Iran is continuing its ritual executions in Al-Ahwaz (Khuzestan) with three men facing the death penalty for recent bombings - despite the fact that they were in prison at the time of the attacks.
Ali Manbouhi, Ali Helfi and Nazem Bereihi have been serving sentences of 35 years imprisonment since their arrests for insurgency in 2000. They were among those made to confess to recent attacks on Khuzestan TV last week. Reports suggest they are likely to face a retrial on charges of "waging war on God" and murder soon, with the regime seeking to make them scapegoats for unrest in Al-Ahwaz. The punishments for these crimes include hanging, crucifixion and amputation.

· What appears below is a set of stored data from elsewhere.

Relaxed structures: LaYPd2In4

Films of LaYPd2In4 with (010) faces were cut to different thicknesses. Each has the bulk's composition, and bare surfaces. Indices refer to the conventional cell of the ordered crystal (Amm2). The in-plane lattice was held at the bulk's, and all atoms relaxed.

LaYPd2In4 (Amm2), relaxed in PBEsol:
{"group": "Amm2", "cell": {"a": 7.414, "b": 4.553, "c": 10.541}, "sites": [["In", "4c", 0.2049, 0, 0.7109], ["In", "4c", 0.3038, 0, 0.4355], ["La", "2a", 0, 0, 0.9991], ["Pd", "2a", 0, 0, 0.2813], ["Pd", "2b", 0.5, 0, 0.8681], ["Y", "2b", 0.5, 0, 0.1516]]}

The (010) surface of LaYPd2In4 (Amm2), 4.6 Å film, relaxed in r2SCAN:
16
Lattice="7.4839 0 0 0 10.6832 0 0 0 15.2783" pbc="T T F"
In 1.477 8.379 6.12
In 6.007 8.379 6.12
In 2.277 0.791 6.36
In 5.207 0.791 6.36
Pd 3.742 6.722 6.516
La 0 5.371 6.74
Pd 0 2.352 6.753
Y 3.742 3.613 7.122
Y 3.742 8.955 8.156
La 0 0.029 8.539
Pd 0 7.694 8.526
Pd 3.742 1.381 8.762
In 2.277 6.133 8.918
In 5.207 6.133 8.918
In 1.477 3.037 9.158
In 6.007 3.037 9.158

The (010) surface of LaYPd2In4 (Amm2), 4.6 Å film, relaxed in PBEsol:
16
Lattice="7.4131 0 0 0 10.5411 0 0 0 15.2783" pbc="T T F"
In 1.472 8.26 6.128
In 5.941 8.26 6.128
In 2.248 0.781 6.354
In 5.165 0.781 6.354
Pd 3.707 6.617 6.542
Pd 0 2.342 6.764
La 0 5.284 6.761
Y 3.707 3.589 7.117
Y 3.707 8.86 8.161
La 0 0.014 8.517
Pd 0 7.612 8.514
Pd 3.707 1.346 8.737
In 2.248 6.052 8.924
In 5.165 6.052 8.924
In 1.472 2.99 9.151
In 5.941 2.99 9.151

The (010) surface of LaYPd2In4 (Amm2), 6.8 Å film, relaxed in r2SCAN:
24
Lattice="7.4839 0 0 0 10.6832 0 0 0 17.5566" pbc="T T F"
In 2.239 0.782 6.362
In 5.245 0.782 6.362
La 0 5.327 6.406
In 1.55 8.389 6.445
In 5.934 8.389 6.445
Pd 0 2.377 6.578
Y 3.742 3.686 6.739
Pd 3.742 6.731 6.658
Pd 3.742 1.435 8.778
In 1.489 3.066 8.778
In 5.995 3.066 8.778
In 2.219 5.989 8.778
In 5.265 5.989 8.778
Pd 0 7.598 8.778
Y 3.742 9.168 8.778
La 0 10.643 8.778
Y 3.742 3.686 10.817
Pd 3.742 6.731 10.899
Pd 0 2.377 10.978
In 1.55 8.389 11.112
In 5.934 8.389 11.112
In 2.239 0.782 11.195
In 5.245 0.782 11.195
La 0 5.327 11.151

The (010) surface of LaYPd2In4 (Amm2), 6.8 Å film, relaxed in PBEsol:
24
Lattice="7.4131 0 0 0 10.5411 0 0 0 17.5566" pbc="T T F"
In 2.218 0.759 6.386
In 5.195 0.759 6.386
La 0 5.242 6.433
In 1.531 8.283 6.458
In 5.882 8.283 6.458
Pd 0 2.356 6.587
Y 3.707 3.656 6.741
Pd 3.707 6.634 6.658
Pd 3.707 1.407 8.778
In 1.483 3.029 8.778
In 5.93 3.029 8.778
In 2.191 5.911 8.778
In 5.222 5.911 8.778
Pd 0 7.523 8.778
Y 3.707 9.008 8.778
La 0 10.522 8.778
Y 3.707 3.656 10.815
Pd 3.707 6.634 10.898
Pd 0 2.356 10.969
La 0 5.242 11.124
In 1.531 8.283 11.099
In 5.882 8.283 11.099
In 2.218 0.759 11.171
In 5.195 0.759 11.171

The (010) surface of LaYPd2In4 (Amm2), 9.1 Å film, relaxed in r2SCAN:
32
Lattice="7.4839 0 0 0 10.6832 0 0 0 19.8349" pbc="T T F"
In 1.508 8.333 6.345
In 5.976 8.333 6.345
In 2.291 0.837 6.354
In 5.193 0.837 6.354
La 0 5.23 6.423
Pd 3.742 6.728 6.6
Pd 0 2.378 6.687
Y 3.742 3.704 6.798
La 0 0.008 8.602
Y 3.742 9.142 8.556
In 2.22 6.013 8.74
In 5.264 6.013 8.74
Pd 0 7.625 8.78
Pd 3.742 1.434 8.912
In 1.535 3.091 8.913
In 5.949 3.091 8.913
Pd 3.742 6.776 10.923
In 1.535 8.433 10.922
In 5.949 8.433 10.922
In 2.22 0.672 11.095
In 5.264 0.672 11.095
Pd 0 2.283 11.055
La 0 5.349 11.233
Y 3.742 3.8 11.279
Y 3.742 9.046 13.037
Pd 0 7.719 13.148
Pd 3.742 1.386 13.235
La 0 10.571 13.412
In 1.508 2.991 13.49
In 5.976 2.991 13.49
In 2.291 6.179 13.481
In 5.193 6.179 13.481

The (010) surface of LaYPd2In4 (Amm2), 9.1 Å film, relaxed in PBEsol:
32
Lattice="7.4131 0 0 0 10.5411 0 0 0 19.8349" pbc="T T F"
In 2.265 0.806 6.383
In 5.148 0.806 6.383
In 1.497 8.238 6.372
In 5.916 8.238 6.372
La 0 5.168 6.461
Pd 3.707 6.63 6.616
Pd 0 2.352 6.697
Y 3.707 3.664 6.807
La 0 0.018 8.623
Y 3.707 8.993 8.585
In 2.198 5.93 8.757
In 5.215 5.93 8.757
Pd 0 7.541 8.779
Pd 3.707 1.404 8.899
In 1.519 3.056 8.91
In 5.894 3.056 8.91
Pd 3.707 6.674 10.936
In 1.519 8.327 10.925
In 5.894 8.327 10.925
In 2.198 0.659 11.078
In 5.215 0.659 11.078
Pd 0 2.271 11.056
Y 3.707 3.723 11.249
La 0 5.288 11.212
Y 3.707 8.934 13.028
Pd 0 7.623 13.138
Pd 3.707 1.359 13.219
La 0 10.438 13.374
In 1.497 2.968 13.463
In 5.916 2.968 13.463
In 2.265 6.076 13.452
In 5.148 6.076 13.452

The (010) surface of LaYPd2In4 (Amm2), 11.4 Å film, relaxed in r2SCAN:
40
Lattice="7.4839 0 0 0 10.6832 0 0 0 22.1132" pbc="T T F"
In 2.281 0.832 6.333
In 5.203 0.832 6.333
La 0 5.266 6.405
In 1.522 8.337 6.368
In 5.962 8.337 6.368
Pd 0 2.388 6.628
Pd 3.742 6.722 6.584
Y 3.742 3.727 6.751
Y 3.742 9.125 8.643
La 0 10.66 8.616
In 2.243 6.047 8.748
In 5.241 6.047 8.748
In 1.513 3.069 8.846
In 5.971 3.069 8.846
Pd 0 7.65 8.838
Pd 3.742 1.435 8.855
In 2.246 0.627 11.057
In 5.238 0.627 11.057
Pd 0 2.287 11.057
Y 3.742 3.715 11.057
La 0 5.39 11.057
Pd 3.742 6.724 11.057
In 1.558 8.453 11.057
In 5.926 8.453 11.057
Pd 3.742 1.435 13.258
In 1.513 3.069 13.267
In 5.971 3.069 13.267
Pd 0 7.65 13.276
In 2.243 6.047 13.365
In 5.241 6.047 13.365
Y 3.742 9.125 13.47
La 0 10.66 13.497
Y 3.742 3.727 15.362
Pd 0 2.388 15.485
Pd 3.742 6.722 15.529
La 0 5.266 15.708
In 1.522 8.337 15.745
In 5.962 8.337 15.745
In 2.281 0.832 15.78
In 5.203 0.832 15.78

The (010) surface of LaYPd2In4 (Amm2), 11.4 Å film, relaxed in PBEsol:
40
Lattice="7.4131 0 0 0 10.5411 0 0 0 22.1132" pbc="T T F"
In 2.254 0.802 6.375
In 5.159 0.802 6.375
La 0 5.195 6.446
In 1.509 8.239 6.409
In 5.904 8.239 6.409
Pd 3.707 6.626 6.609
Pd 0 2.365 6.651
Y 3.707 3.687 6.771
La 0 10.533 8.646
Y 3.707 8.981 8.678
In 2.218 5.956 8.77
In 5.195 5.956 8.77
Pd 0 7.562 8.843
Pd 3.707 1.406 8.86
In 1.502 3.038 8.859
In 5.911 3.038 8.859
In 2.223 0.617 11.057
In 5.19 0.617 11.057
Pd 0 2.267 11.057
Y 3.707 3.657 11.057
La 0 5.323 11.057
Pd 3.707 6.633 11.057
In 1.538 8.343 11.057
In 5.875 8.343 11.057
Pd 3.707 1.406 13.253
In 1.502 3.038 13.254
In 5.911 3.038 13.254
In 2.218 5.956 13.344
In 5.195 5.956 13.344
Pd 0 7.562 13.271
Y 3.707 8.981 13.435
La 0 10.533 13.467
Y 3.707 3.687 15.342
Pd 0 2.365 15.462
Pd 3.707 6.626 15.504
In 2.254 0.802 15.738
In 5.159 0.802 15.738
La 0 5.195 15.667
In 1.509 8.239 15.704
In 5.904 8.239 15.704

Relaxed crystal structures

TmTe5 (Cmcm), relaxed in vdW-DF-cx:
{"group": "Cmcm", "cell": {"a": 3.883, "b": 15.307, "c": 13.675}, "sites": [["Tm", "4c", 0, 0.1843, 0.25], ["Te", "4c", 0, 0.8384, 0.25], ["Te", "8f", 0, 0.2943, 0.0639], ["Te", "8f", 0, 0.4424, 0.6488]]}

Nasser Bani Assad, spokesman for the British Ahwazi Friendship Society, said: "We know for certain that these men could not be responsible for the bomb attacks in Al-Ahwaz because they are being held in a high security prison. The retrial and execution of these men is illegal even by Iranian law. It is an act of vengeance and intimidation against the Ahwazi people and is part of the government's campaign to portray all Arabs as enemies of the state.
"President Mahmoud Ahmadinejad believes that once the Ahwazi Arabs are scared into silence, the ethnic cleansing programme in Al-Ahwaz can be stepped up to secure oil supplies and to tighten Iranian control over neighbouring areas of Iraq. But state violence is only inflaming the situation. Recent developments indicate that Ahwazi Arabs are now seeking to cripple the national economy by attacking oil installations."